— Activity —
If a line in the records contains the word "magnetons", count it; state the resulting number and nothing more.

— Extracted entries —

DFT results

[PBEsol] hexagonal CsNaSe (P-6m2): static refractive index n(0) averaged over directions = 2.040
[r2SCAN] monoclinic CsK3Au2Bi2 (Pm): lowest zone-center optical phonon frequency (negative if imaginary) = 28.96 cm^-1
[r2SCAN] B19 VPt: lattice parameter a = 4.383 angstrom, b = 2.683 angstrom, cell length c = 4.779 angstrom, volumetric mass density = 14.54 g cm⁻³, mean nearest-neighbour distance = 2.666 angstrom, minimum distance from Pt to any other atom = 2.666 angstrom [measured: a = 4.413, b = 2.693, c = 4.767 Å (X-ray powder diffraction, on the paper's own axes)]
[r2SCAN] cubic Hf2CoCu (Fm-3m): average volume per atom = 16.0 Å³/atom
[r2SCANh] K2HgSnSe4 (I-42m): computed direct band gap = 2.544 eV
[HSE06] trigonal Ca3Mg2Cu2P4 (P-3m1): C13 = 31.22 GPa, C33 = 104.7 GPa, C44 = 45.91 GPa, Hill-averaged Poisson ratio = 0.208, polycrystalline longitudinal sound velocity = 6.469 km/s, polycrystalline transverse sound velocity = 3.928 km/s
[PBEsol] cubic SrErIr4 (F-43m): magnetization M = 0.48 Bohr magnetons per atom
[r2SCAN+D3(BJ)] rhombohedral MgAcGeBr (R-3m): lattice parameter a = 4.553 angstrom, cell length c = 40.99 angstrom, volumetric mass density = 5.468 g cm⁻³, mean nearest-neighbour distance = 2.964 angstrom
[LDA] monoclinic In2Ga2AsSb2P (Pm): average volume per atom = 26.9 Å³/atom
[HSE06+BSE] orthorhombic CuC2N3 (copper(I) dicyanamide) (Cmcm), biaxial ε_∥ = +1%, (001) plane: binding energy of the first direct exciton = 0.840 eV, optical gap (lowest bright exciton) = 3.291 eV, refractive index at 589 nm including excitonic effects = 2.239
[PET-OMat-S (machine-learned potential)] trigonal PdAuIn2 (P-3m1), biaxial ε_∥ = +3%, (0001) plane: lowest zone-center optical phonon frequency (negative if imaginary) = 67.51 cm^-1
[r2SCAN] PdNiO2 (R-3m), +1% biaxial strain in the (0001) plane: strain perpendicular to the (0001) plane = -0.537 %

Simulation summary

[DFT-PBE] PbCdS2 [I4/mcm]: calculated band gap = 0.17 eV
[PBE+D3(BJ)] SnSSe [P6_3mc], +1.6% biaxial strain in the (0001) plane, other dimensions held: strain energy per atom = 5.185 meV per atom, average in-plane stress (tensile positive) = 2.138 GPa
[GFN1-xTB (tight binding)] WSSe [R3m], +1.5% biaxial strain in the (0001) plane: calculated lowest direct band-gap energy E_dir = 1.908 eV [expt.: WSSe (alloy, P63/mmc): optical gap 1.77 eV (1 layer, micro-photoluminescence peak)]
[DFT-PBEsol] hafnium mononitride [P6_3/mmc], -3% biaxial strain in the (0001) plane (remark: doubtful): mean carrier speed at the Fermi energy = 5.252 10⁵ m/s
[DFT (LDA)] KH2PO3S [Cm], +1% biaxial strain in the (010) plane: me* = 0.44 mₑ
[DFT-PBEsol] Ag5PS4Cl2 [Amm2]: volume per atom = 20.5 Å³ per atom [expt.: volume 21.53 Å³/atom (diffraction)]
[DFT-r2SCAN] Cr2Ti7Tl2O19 [C2/m]: maximum spin magnetic moment on a single atom = 2.730 μB
[MACE-MPA-0 (machine-learned potential)] Sn2SrCaO6 [P4/mmm]: isotropic shear modulus μ (Hill approximation) = 82.60 GPa, polycrystalline Young's modulus (Hill) = 208.4 GPa, C11 = 279.7 GPa, C12 = 79.65 GPa, C13 = 77.46 GPa, C33 = 282.8 GPa
[DFT (LDA)] Ga2Nb [I4/mmm], at 9 GPa: DOS within ~0.2 eV of EF = 0.791 states/eV per atom, mean carrier speed at the Fermi energy = 4.119 10⁵ m/s
[SevenNet-l3i5 (machine-learned potential)] layered perovskite distrontium ruthenate [I4/mmm], -1.6% biaxial strain in the (001) plane: strain energy per atom = 4.106 meV per atom, average in-plane stress (tensile positive) = -3.166 GPa
[MACE-MPA-0 (machine-learned potential)] Ni3PdGe2Si2 [Pm]: volume per atom = 13.5 Å³ per atom
[LAK] Hf2PbBaO6 [Pmm2]: volume per atom = 14.6 Å³ per atom
[DFT-PBEsol] PbCd3S3Se [P3m1] (remark: doubtful): calculated lowest direct band-gap energy E_dir = 1.028 eV
[DFT-PBEsol] ordered Sn1.5Ge1.5N4 [R-3m]: me* = 0.14 mₑ
[DFT-PBEsol] BiYSbO4Br [I4/mmm], +1.5% biaxial strain in the (001) plane: strain perpendicular to the (001) plane = -1.240 %
[PET-OMAD-S (machine-learned potential)] indium monosulfide, 2D sheet, +1.5% uniaxial strain in its plane, at right angles to a shortest lattice vector: lowest ω_opt(Γ) (< 0 if imaginary) = 39.08 cm-1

Calculated properties

a-TiO2, reaction Ti-O + NH3 → Ti-NH2 + H-O of one molecule with one Ti-O bond, after reaction at a single typical 2.02 Å bond, target Ti originally 6-fold coordinated by O, leaving O 3-fold by Ti at 109° and 129° to the bond by r²SCAN+rVV10 (remark: a learned potential made the glass; other bonds change too; the attacked bond doesn't fully break) -> d(Ti–O) between the attacked and leaving atoms 2.47 angstrom, distance of the molecule's nitrogen atom from the attacked titanium atom 2.08 angstrom, r(N_mol···H_transferred) 3.17 angstrom, d(O_leaving–H_transferred) 0.98 angstrom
formula & symmetry & functional & result \\
\hline
thallium cadmium chloride Tl$_3$CdCl$_5$ & I4/mcm & r2SCAN+rVV10 & density 5.93 g/cm³; energy above competing phases 38 meV/atom; cohesive energy 2.93 eV/atom \\
(010)-oriented TlSi$_3$As$_3$ surface & Pbam & r2SCAN+rVV10 & semilocal ionisation energy 4.11 eV; semilocal electron affinity 3.62 eV \\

Calculated properties

PBEsol run on CdAlAsO (Pca2_1) finished: V/N = 18.7 Å³/atom
r²SCAN run on ZrFeRhGa (F-43m), (001) in-plane biaxial strain of +0.75% (remark: without LO-TO splitting) finished: highest phonon wavenumber at q = 0 (without LO–TO splitting) = 235 cm-1
PET-OMat-S (machine-learned potential) run on Ir3ZnGa2 (P4/mmm) finished: arithmetic mean of the Voigt and Reuss shear moduli = 88.23 GPa, isotropic Young's modulus in the Voigt–Reuss–Hill (VRH) scheme = 232.1 GPa, elastic tensor component C11 = 335.7 GPa, elastic tensor component C12 = 149.2 GPa, elastic tensor component C13 = 147.4 GPa, elastic tensor component C33 = 324.1 GPa
HSE06 run on In4S2Te3Se (P1), (010) in-plane biaxial strain of -1% finished: calculated electronic band gap = 1.86 eV
HSE06 run on MgAgScTe3 (Cm) finished: min. optical phonon freq. at Γ (imag. as negative) = 31.86 cm-1
PBE0 run on BaSeBr (Immm) finished: calculated direct band gap = 3.590 eV
PBEsol run on cubic ReO3 finished: intrinsic resistivity at 300 K = 5.2 μΩ·cm; vs measured: resistivity 9.2 μΩ cm (295 K)
r²SCAN run on KTlGeCl5Br (Imm2) finished: mass density = 3.904 g/cm3, mean distance to the closest neighbouring atom = 2.590 Å, unit-cell edge length a = 6.976 Å, b = 6.995 Å, length of lattice vector c = 9.994 Å, average nearest-neighbor distance at the 12-coordinate K site = 3.510 Å
HSE06 run on BeScAlSe4 (I-4), on the lattice of BeGaAlSe4 finished: calculated electronic band gap = 3.11 eV
PET-MAD-S 1.6+D3(BJ) (machine-learned potential) run on BSF (P2_1/m) finished: formation enthalpy = -1.62 eV/atom
PET-MAD-S 1.6 (machine-learned potential) run on Cd3HgS2Se2 (R3m) finished: formation enthalpy = -0.64 eV/atom
PET-OMat-S (machine-learned potential) run on hcp In (P6_3/mmc) finished: min. optical phonon freq. at Γ (imag. as negative) = 27.64 cm-1
HSE06 run on Ti3ReCo2 (P4/mmm) finished: density of states N(E) averaged over approximately EF ± 0.2 eV = 0.476 states/eV per atom, elastic tensor component C11 = 256.2 GPa, elastic tensor component C12 = 283.2 GPa, elastic tensor component C13 = 98.51 GPa, elastic tensor component C33 = 410.4 GPa, elastic tensor component C44 = 78.63 GPa
PET-OMAD-S (machine-learned potential) run on Cu2SnTe3 (Imm2), (010) in-plane biaxial strain of +2% (remark: without LO-TO splitting) finished: highest phonon wavenumber at q = 0 (without LO–TO splitting) = 174 cm-1
HSE06 run on YTiN (P4/nmm) finished: formation enthalpy = -1.20 eV/atom
BLYP run on LuZnAsO (R-3m) finished: formation enthalpy = -1.87 eV/atom
MACE-MPA-0 (machine-learned potential) run on Hf2ZrTiN4 (Pmmm) finished: V/N = 11.3 Å³/atom
r²SCAN run on BeZnGe2As4 (I-4) (remark: without LO-TO splitting) finished: highest phonon wavenumber at q = 0 (without LO–TO splitting) = 507 cm-1
LDA run on MgLa2SnO6 (R-3) finished: formation enthalpy = -3.02 eV/atom
PET-OMat-S (machine-learned potential) run on LuNi4Ge (F-43m) (remark: without LO-TO splitting) finished: highest phonon wavenumber at q = 0 (without LO–TO splitting) = 343 cm-1
HSE06 run on MnPtNi2N (P4/mmm) finished: density of states N(E) averaged over approximately EF ± 0.4 eV = 0.229 states/eV per atom, spin polarization P close to the Fermi level = -16.83 %, max. atomic spin moment ms = 3.638 Bohr magnetons
PET-OMAD-S (machine-learned potential) run on In3P2As (Pmm2) finished: formation enthalpy = -0.20 eV/atom
PBEsol run on CsAgAlF6 (C2) (remark: without LO-TO splitting) finished: highest phonon wavenumber at q = 0 (without LO–TO splitting) = 601 cm-1
PET-MAD-S 1.6 (machine-learned potential) run on Rh2Ni2Mg3In (Fmmm), (100) in-plane biaxial strain of +3% finished: V/N = 15.0 Å³/atom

Measurements on Br2Pb (Pnma) find a volume of 30.32 Å³/atom (diffraction). At the rVV10 level, cotunnite-type Br2Pb (Pnma) shows an atomic volume of 31 Å³ per atom.
As measured, CdI6Tl4 (P4/mnc) has a volume of 37.16 Å³/atom (293 K, diffraction). At the HSE06+D3 level, tetragonal CdI6Tl4 (P4/mnc) shows an atomic volume of 35 Å³ per atom.
In the lab, IKO4 (I41/a) shows a volume of 17.49 Å³/atom (diffraction). According to r²SCAN+rVV10, tetragonal IKO4 (I4_1/a) has an atomic volume of 17 Å³ per atom.
Measurements on Cl2Cr (Pnnm) find a volume of 22.88 Å³/atom (diffraction). According to PBEsol, orthorhombic Cl2Cr (Pnnm) has an atomic volume of 22 Å³ per atom.
Experiment gives Cu2Sb (P4/nmm) a volume of 16.28 Å³/atom (diffraction). According to r²SCAN+D4, Cu2Sb (P4/nmm) has an atomic volume of 16 Å³ per atom.
As measured, HfSi (Pnma) has a volume of 16.97 Å³/atom (diffraction). According to rev-vdW-DF2, FeB-type HfSi has an atomic volume of 17 Å³ per atom.
In the lab, AlI3 (P21/c) shows a volume of 41.17 Å³/atom (diffraction). At the r2SCAN level, AlI3 (P21/c) shows an atomic volume of 45 Å³ per atom.
When NiSi (Pnma) is measured, the volume is 12.09 Å³/atom (diffraction). At the MS2 level, MnP-type NiSi (Pnma) shows an atomic volume of 12 Å³ per atom.
Experimentally, Sc5Sn3 (P63/mcm) has a volume of 22.85 Å³/atom (diffraction). At the r²SCAN+D4 level, hexagonal Sc5Sn3 (P6_3/mcm) shows an atomic volume of 23 Å³ per atom.
When BrRb (Fm-3m) is measured, the volume is 40.65 Å³/atom (diffraction). At the PET-OMATPES (a learned potential that was trained on r²SCAN), at its own relaxed structure and not DFT's level, rock-salt BrRb shows an atomic volume of 42 Å³ per atom.
In experiments on CoS2 (Pa-3), the volume is 14.16 Å³/atom (295 K, diffraction). At the r²SCAN+D4 level, CoS2 (Pa-3) shows an atomic volume of 14 Å³ per atom.
Experiment gives OsTe2 (Pa-3) a volume of 21.81 Å³/atom (diffraction). At the revTPSS level, OsTe2 (Pa-3) shows an atomic volume of 22 Å³ per atom.
Experiment gives BBr3O7Pb7 (C2/c) a volume of 21.17 Å³/atom (293 K, diffraction). At the vdW-DF2 level, monoclinic BBr3O7Pb7 (C2/c) shows an atomic volume of 24 Å³ per atom.
Experiment gives CaF3Rb (Pm-3m) a volume of 17.56 Å³/atom (diffraction). According to r²SCAN+rVV10, cubic CaF3Rb has an atomic volume of 17 Å³ per atom.
Measurements on AuCdCsS2 (Cmme) find a volume of 27.93 Å³/atom (diffraction). According to HSEsol, orthorhombic AuCdCsS2 (Cmme) has an atomic volume of 28 Å³ per atom.
Experiment gives RhPb (P6/mmm) a volume of 20.61 Å³/atom (diffraction). According to LDA, RhPb (P6/mmm) has an atomic volume of 20 Å³ per atom.
Experiment gives SiV3 (Pm-3n) a volume of 13.15 Å³/atom (diffraction). According to PBE, A15 SiV3 (Pm-3n) has an atomic volume of 13 Å³ per atom.
In experiments on Eu3In2P4 (Pnnm), the volume is 25.59 Å³/atom (90 K, diffraction). At the r2SCAN level, orthorhombic Eu3In2P4 (Pnnm) shows an atomic volume of 25 Å³ per atom.
According to PBE, Au2HfAl (Fm-3m) has an atomic volume of 18 Å³ per atom.
At the LAK level, chalcopyrite P2SiZn shows an atomic volume of 19 Å³ per atom.
In the lab, La (P63/mmc) shows a volume of 37.42 Å³/atom (diffraction). According to r²SCAN0, α-La has an atomic volume of 40 Å³ per atom.
In experiments on As2Zn3 (P42/nmc), the volume is 20.33 Å³/atom (diffraction). At the PET-OMat (a learned potential that was trained on PBE), at its own relaxed structure and not DFT's level, tetragonal As2Zn3 (P4_2/nmc) shows an atomic volume of 21 Å³ per atom.
As measured, MnO4Pb2 (P-421c) has a volume of 14.98 Å³/atom (diffraction). According to r²SCAN+D4, tetragonal MnO4Pb2 (P-42_1c) has an atomic volume of 15 Å³ per atom.
In experiments on AsO5RbTi (Pna21), the volume is 14.78 Å³/atom (10 K, diffraction). At the r2SCAN level, KTP-type AsO5RbTi shows an atomic volume of 15 Å³ per atom.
DFT results

- Mg segregated at the Σ7 (21-30)[0001] symmetric tilt grain boundary in hcp Ru, substitutional at a Ru site 2.7 Å from the GB plane, one solute per 0.61 nm²: DFT (r2SCAN) (remark: this method missed its lab check) segregation energy from a substitutional site in bulk Ru (negative if bound) -0.87 eV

— Answer —
2